A Night Of Speed-Dating With Kingdom Hearts, Theatrhythm And Heroes Of Ruin


I’m in California this week for the purpose of checking out a bunch of video games that will be shown at E3 next month. I’m a pre-E3 judge*, you see, bouncing from one showcase with a game publisher to another, signing lots of paperwork in which I swear not to tell people about these games for a few weeks.

Except: I can tell you about Square-Enix’s 3DS games, because, according to Square logic, these games are coming out in the (northern) summer and therefore it’s OK to not wait until E3. You might infer that nothing else I saw at Square-Enix’s showcase will be out this summer, but maybe you shouldn’t!

The three 3DS games they had were English-language versions of Kingdom Hearts 3D [Dream Drop Distance] and Theatrhythm Final Fantasy as well as the it-was-always-in-English-because-Americans-made-it Heroes of Ruin. I played them all, rapidly. I tried each for about 10 minutes, sort of like I was speed-dating with the games (spoiler: I went back to my hotel room alone).

Game journalists are often mocked, partially because of their wardrobe and partially because some of them — me! — frequently find themselves in situations such as last night’s when they suddenly have to wrap their heads around three exotic games and then must humiliate themselves to the reading public by explaining that, uh, yeah I didn’t play enough Final Fantasy to recognise many of the songs in the Final Fantasy music game I was playing last night and, well… let’s see you get a new Kingdom Hearts role-playing game shoved in your hands and you try to make sense of it in a few minutes while trying to ask the assistant product manager nearby to refresh your memory about Kingdom Hearts lore.

What can I muster from something like this that you aren’t able to get from some official website, or from, say the in-depth previews that one of our guys in Tokyo was able to write based on playing his very own copies of the games? (Richard on Kingdom Hearts; Richard on Theatrhythm).

Let’s see…

***


The best thing I can say about Kingdom Hearts is that I came back to it at the end of the night after having started with it. Honestly, that’s because it confused me the first time. Dream Drop Distance is the newest game in the series, a snappily (for Square-Enix standards) four-month translation-turnaround from its March 2012 release in Japan and the newest game in terms of the 10-year-old series’ storyline. About all I retain from my toe-dips into this series is that these are the games where Disney characters hang out with Final Fantasy or Final Fantasy-like character, lots of characters in black cloaks say mysterious things and the ever-flashy real-time combat rewards rapid button-pressers with spectacular special effects. This new game’s got all of that.
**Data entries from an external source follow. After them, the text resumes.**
Table 6. Forbidden gap of some solids
Material	E_g (eV)
SmZnAsO	1.9
ZFO	1.9
Ba3Zn6(TeO6)(Si2O7)2	4.4
dizinc titanate (Zn2TiO4)	3.44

You play alternately as series regulars Sora and Riku both of whom have been been sent by the series’ wise-old-man Yensid into a bunch of dreamscapes in order to take their Mark of Mastery Exam, a qualifying test that you’re supposed to have aced to earn the right to wield the signature weapon of the Kingdom Hearts games, the Keyblade.


The game is all sensory overload. Lots of talking, lots of dropped items and text alerts. We’ve got action on the top screen rendered in deep 3D that occasionally appears to pop out of the screen. On the bottom screen we’ve got a map and some tappable buttons, including a trio that are associated with a batch of so-called Dream Eaters whose menacing classification belies the fact that they look as threatening as balloon animals. As you smash through enemies the Dream Eaters fight alongside you and can be summoned to your side to enhance your attacks. You need to smash enough enemies to fill their pink power meters and then summon one or both for increasingly devastating combo moves. As Sora or Riku you’ve got the standard Kingdom Hearts rapid-fire battle controls, which let you smash buttons to chain attacks that are listed as a bunch of branching labels, all changing on the fly depending on which move is available next. So, yeah, these games are still sugar rushes.

You were always spry in Kingdom Hearts games, but you’re even more spry in this one thanks to a new Y-button-activated feature that lets you bounce of walls and twirl around lamp posts. It’s Kingdom Hearts parkour, I guess, though of course they don’t call it that. As a result, the best instructional text prompt of 2012 so far is in this game: “Own your enemies with flowmotion.” OK. I will!

Any decent games reporter will ask a Square assistant product manager to explain a weird title like Dream Drop Distance. Any decent Square assistant product manager won’t waste time with the obvious “3D” aspect of the name and will instead explain that the “Dream” is for the idea that Sora and Riku are on an adventure in dream worlds, the “Drop” refers to the game’s distinct flow (you play a chunk as Sora while an on-screen Drop meter slowly drains; then you cash in Sora’s items and experience to level up Riku and play as him until his Drop meter drains and you’re warped back to his part of the adventure), and… oh, yeah, “Distance” kind of refers to that, too.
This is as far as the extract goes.